Creating clarity in a complex policy landscape
Policy management is a time-consuming, often overwhelming task that pulls school leaders away from what matters most — supporting staff and pupils. With constantly shifting guidance and no clear system for staying on top of it all, it’s easy for things to fall through the cracks. As an organisation committed to helping leaders act with clarity and confidence, we set out to simplify the process.
Context
UK schools are required to keep a growing number of statutory and optional policies up to date, which vary depending on school type and phase. It’s complex, time-consuming, and easy to get wrong.
At The Key, we set out to better understand the challenges our members face in managing policies and design a scalable solution that would both support existing schools and help attract new ones.
Role
I led the user research and UX design for this project. I worked closely with a UI Designer, Product Manager, Content Lead, Product Marketer, Engineers and a tester.
Impact
Created a tool that simplified policy management, and it’s ever changing needs, for school leaders
In just 12 weeks, we enabled marketing to drive acquisition with a high-impact new feature.
The problem
Market research had identified that School Business Managers (SBMs) and school leaders struggled to:
Track which statutory policies applied to their specific school
Keep up with policy updates and changes from the Department for Education (DfE)
Manage review schedules and ensure responsibilities were clearly assigned
Existing tools like spreadsheets and shared drives were difficult to maintain and often led to mistakes or outdated compliance.
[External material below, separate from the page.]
DFT (PBEsol) gives monoclinic In2GeO2 (space group C2/c, monoclinic) a V/N of 19 Å^3/atom.
GFN1-xTB (tight binding) gives InGa3N4 (space group Amm2) (-1% biaxial strain in the (010) plane) a V/N of 14 Å^3/atom.
LAK gives fcc Pd a V/N of 16 Å^3/atom. In experiments on it, the volume is 14.71 Å³/atom (diffraction).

Initially, we focused on two user problems:
Difficulty staying on top of statutory policy requirements
No centralised view of the full policy schedule
But as we progressed, we discovered the real pain point was not tracking policies — it was keeping up with changes in guidance.
The approach
Phase 1: Concept generation & testing
We began by mapping out the policy management process. We then used previously defined problem statements to run an ideation workshop. We developed two concepts:
A statutory policy checklist, tailored by school type and phase
A collaborative policy schedule, where roles and review dates could be assigned
I created mid-fidelity wireframes of both and ran concept testing with 15 participants from across different school types and roles (including headteachers, SBMs, governors, and trust leaders).
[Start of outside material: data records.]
BLYP predicts that Sc2LiAgHf2Se8 (Imm2) has a volume of 26.2 Å3/atom.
Calculated properties

compound & space group & method & single-crystal elastic constant C11 [GPa] & single-crystal elastic constant C12 [GPa] & single-crystal elastic constant C13 [GPa] & single-crystal elastic constant C22 [GPa] & single-crystal elastic constant C23 [GPa] & single-crystal elastic constant C33 [GPa] \\
\hline
orthorhombic PS$_{2}$F & Pnna, #52 & r²SCAN+rVV10 & 146 & 0.5 & 7.0 & 23.1 & 4.4 & 19.1 \\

[rev-vdW-DF2//r2SCAN+rVV10] Br/Si(001)-(2×1), reaction H2(g) + Br* → H* + HBr(g) (exchange with a surface group; the two bonds swap partners) at a surface Si atom, 2.36 nm² cell (remark: not checked against measurements): adsorption energy before reaction (negative if bound) = -0.04 eV, reaction energy (from the separated reactants to the separated products) = 0.76 eV, reaction energy (from the separated reactants to the adsorbed products, before desorption) = 0.60 eV, desorption energy of the gaseous product = 0.16 eV
[RPBE//r2SCAN+rVV10] amorphous SiO2 with 1.4 free OH per nm², ligand transfer O* + SF4 → O-SF3* + F*, which hands F to a top Si atom (originally bonded to 4 O), 1.45 nm² cell (remark: not checked against measurements; one patch of a glass that a learned potential made; the site is in a strained three-membered ring; the surface is metastable, as it has a lower form): adsorption energy before reaction (negative if bound) = 0.18 eV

Journey map of policy management lifecycle
Sketches from our ideation workshop and the fidelity designs used in the concept tests
Phase 2: Pivot based on insights
Concept testing revealed that while both ideas were useful, they didn’t solve the most pressing issue: tracking changes in DfE guidance.
We reframed the user stories to reflect this:
“I want to be alerted when statutory guidance changes so I don’t have to keep checking the DfE website.”
“I want a personalised list of what policies I must have, with updates highlighted.”
We workshopped new ideas and landed on a revised solution focused on:
A personalised statutory policy list
A “recent updates” feed surfaced clearly and prominently
Curated non-statutory policy recommendations from The Key
Early iteration of the new feature
Phase 3: Prototype testing & iteration
We tested the new prototype with 3 users from our original group. Key changes based on feedback:
Improved visual links between updates and their associated policies by adding consistent labels
Changed the term “Filter by problem area” to “Filter by focus area” to better reflect user mindset
Despite time constraints, we successfully shipped the new experience by the January deadline.
The Impact
The new feature provided school leaders with a simple, centralised way to stay compliant, and demonstrated The Key’s value as more than just a content library. It:
Reduced cognitive load for users managing policy cycles
Provided marketing with a concrete new feature to drive acquisition
Showcased how user-centred design can deliver strategic business outcomes quickly
The learnings
Validate early. If we hadn’t tested concepts, we might have launched something users didn’t need.
Real value often lies beneath surface problems. What looked like a scheduling issue was really about staying informed and feeling in control.